Students turn to Canada in Trump immigration era

Deutsch: Toronto: Hart House (Studentenzentrum...
Deutsch: Toronto: Hart House (Studentenzentrum der Universität Toronto am St. George Campus) (Photo credit: Wikipedia)
Source: By The Washington Post  on March 28, 2017, at 10:50 AM, updated March 28, 2017, at 10:54 AM
Khaled Almilaji has been stranded in Turkey since January. His wife, pregnant with their first child, is waiting at their home in Rhode Island. His classes at Brown University's School of Public Health are well into the second semester. Ever since his student visa was revoked, he has been trying to keep up, somehow, from across the ocean.
After a federal judge had frozen President Donald Trump's executive order on immigration this month, Almilaji had more hope of getting back to his wife. But he understands his new reality as a Syrian trying to study in the United States: "I have to accept being lost between orders and anti-orders."
Suddenly, Canada is looking like a really good option.
"Canada is having a moment," Ted Sargent, vice president-international at the University of Toronto, said last month. "It is a time of opportunity."
Applications from international students have increased at universities across the country, said Paul Davidson, president of Universities Canada.
The number of international students coming to Canada doubled in the past decade. But in the last year, some events globally have added to its appeal for some students. The Brexit vote for the United Kingdom to leave the European Union, and the U.S. election, seem to have been factors, Davidson said.
Traffic to the Universities Canada website, an entry point for many people looking for more information about schools in the country, has doubled since November. Many of the most elite Canadian universities had large increases in applications from the United States: Up 25 percent at McGill, 35 percent at McMaster.
At the University of Toronto, U.S. applications increased almost 80 percent this year.
Rebekah Robinson, a high school senior from Severn, Md., was drawn to Toronto for its academic reputation and climate, as well as the diversity in the city. As an African American at a predominantly white school who hopes to one day be a translator working in diplomacy, she found the ethnic mix particularly appealing.
And she's not a Donald Trump supporter, so his presidential win made Canada look even better. "After the election, when more and more things were happening - it just seemed like a really great idea," she said.

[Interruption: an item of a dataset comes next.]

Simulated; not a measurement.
{"formula": "CaSiN2", "space_group": "Pbca", "property": "refractive index and optical absorption", "method": {"name": "r²SCAN by independent particles, moved to HSE06's gap, without excitons, local fields, phonons or spin–orbit coupling", "program": "dft", "known_error": "In our tests on 54 crystals with direct gaps over 1.2 eV, it missed the refractive index measured below the gap by 3% on average, while Abbe numbers were about a quarter too high, and absorption near the edge was often only half the measured."}, "notes": ["The remaining notes are on the crystal's structure and ground state.", "A real form can lie above another if it is made at high pressure or temperature. DFT can also misrank two forms, as r²SCAN puts rutile above anatase, and hcp Co above bcc.", "The gap in r²SCAN is typically 20 to 30% too narrow, by our tests."], "values": {"refractive_index_at_long_wavelengths": 2.1, "electronic_permittivity": 4.39, "refractive_index_at_589_nm": 2.15, "refractive_index_at_589_nm_by_polarisation": {"along a": 2.16, "along b": 2.14, "along c": 2.14}, "birefringence_at_long_wavelengths": 0.014, "birefringence_at_589_nm": 0.016, "abbe_number": 31, "onset_of_direct_absorption_at_1_per_μm_eV": 4.89, "onset_above_band_gap_eV": 0.15, "onset_of_direct_absorption_at_10_per_μm_eV": 5.09, "direct_absorption_at_589_nm_per_μm": 0, "efficiency_of_an_ideal_solar_cell_0.5_μm_thick_by_direct_absorption_percent": 0.0}, "structure": {"cell": {"a": 5.121, "b": 10.196, "c": 14.788}, "sites": [["Ca", "8c", 0.1521, 0.2257, 0.1875], ["Ca", "8c", 0.241, 0.509, 0.5651], ["Si", "8c", 0.1837, 0.23, 0.4373], ["Si", "8c", 0.2272, 0.5163, 0.812], ["N", "8c", 0.0949, 0.5232, 0.2156], ["N", "8c", 0.1486, 0.7231, 0.0354], ["N", "8c", 0.1953, 0.5732, 0.4091], ["N", "8c", 0.2234, 0.1799, 0.8382]], "relaxed_in": "r²SCAN", "starting_structure": "a measured one from the Crystallography Open Database"}, "measured": ["The measured optical gap is 4.5 eV, at an unstated temperature, by diffuse reflectance, taken here to be of the form with space group Pbca (quoted by Mohn et al., Journal of Chemical Theory and Computation, 2026).", "A measured optical gap includes the effect of vibrations, which usually narrow it, by as much as 1 eV in the widest gaps. The exciton's binding lowers it too, and only some calculations include that. It can lie above a calculated one where the gap is indirect or forbidden, or where it is read from a Tauc plot, which depends on the kind of transition that is assumed."], "ground_state": {"method": "r²SCAN", "program": "dft", "energy_above_hull_meV_per_atom": 14, "magnetic_order": "none"}, "notes_on_the_results": {"notes": ["Every transition is moved up by 0.73 eV, which makes the least direct gap 4.75 eV, as in HSE06. That is also its band gap.", "The transition across r²SCAN's least direct gap, at Γ, is forbidden or nearly so: its Kane energy 2|p|²/m is under 0.01 eV. The first transition at that point whose mean Kane energy is 1 eV or more lies 0.54 eV higher.", "Some polarisation reaches 1 per μm at 4.86 eV, and at 4.97 eV all of them do, a spread of 0.11 eV. By axis, it is first reached at 4.86 eV along a, 4.97 eV along b and 4.97 eV along c.", "Up to 12 eV, the mean ε₂, smoothed, has a peak of 5.8 at 8.4 eV.", "The onsets share the error of HSE06's gap. In our tests on crystals other than halides to which it gave 4 to 6 eV, HSE06 missed 14 measured band gaps by 0.4 eV on average, nearly always too narrow, and 28 edges of absorption by as much, either way.", "The remaining notes are on the crystal's structure and ground state.", "The crystal lies 14 meV per atom above another structure of this formula, one from our own calculations in space group P2_12_12_1."]}, "run_times": {"this_property": ["HSE06 single point with band energies (64 atoms, 8 k-points, bands at 5 k-points): 73 s on 32 vCPUs (AMD EPYC).", "r²SCAN single point with independent-particle optics, 2 runs (64 atoms, 30 k-points): 40 s (1 k-point for the optics, 183 empty bands) and 19 min (253 empty bands) on 16 vCPUs (AMD EPYC).", "Together these used 5.8 vCPU-hours."]}}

Andrew Hong, a 17-year-old from New Jersey, is going to the Toronto next fall as well, eager to study artificial intelligence at a top-ranked university. The tuition isn't high compared to many U.S. schools, and the exchange rate makes it particularly affordable, he said. He wasn't thinking much about Trump when he was considering which colleges to apply to, either, but given election results he doesn't agree with, he said, "Maybe going to another country would be nice for a change."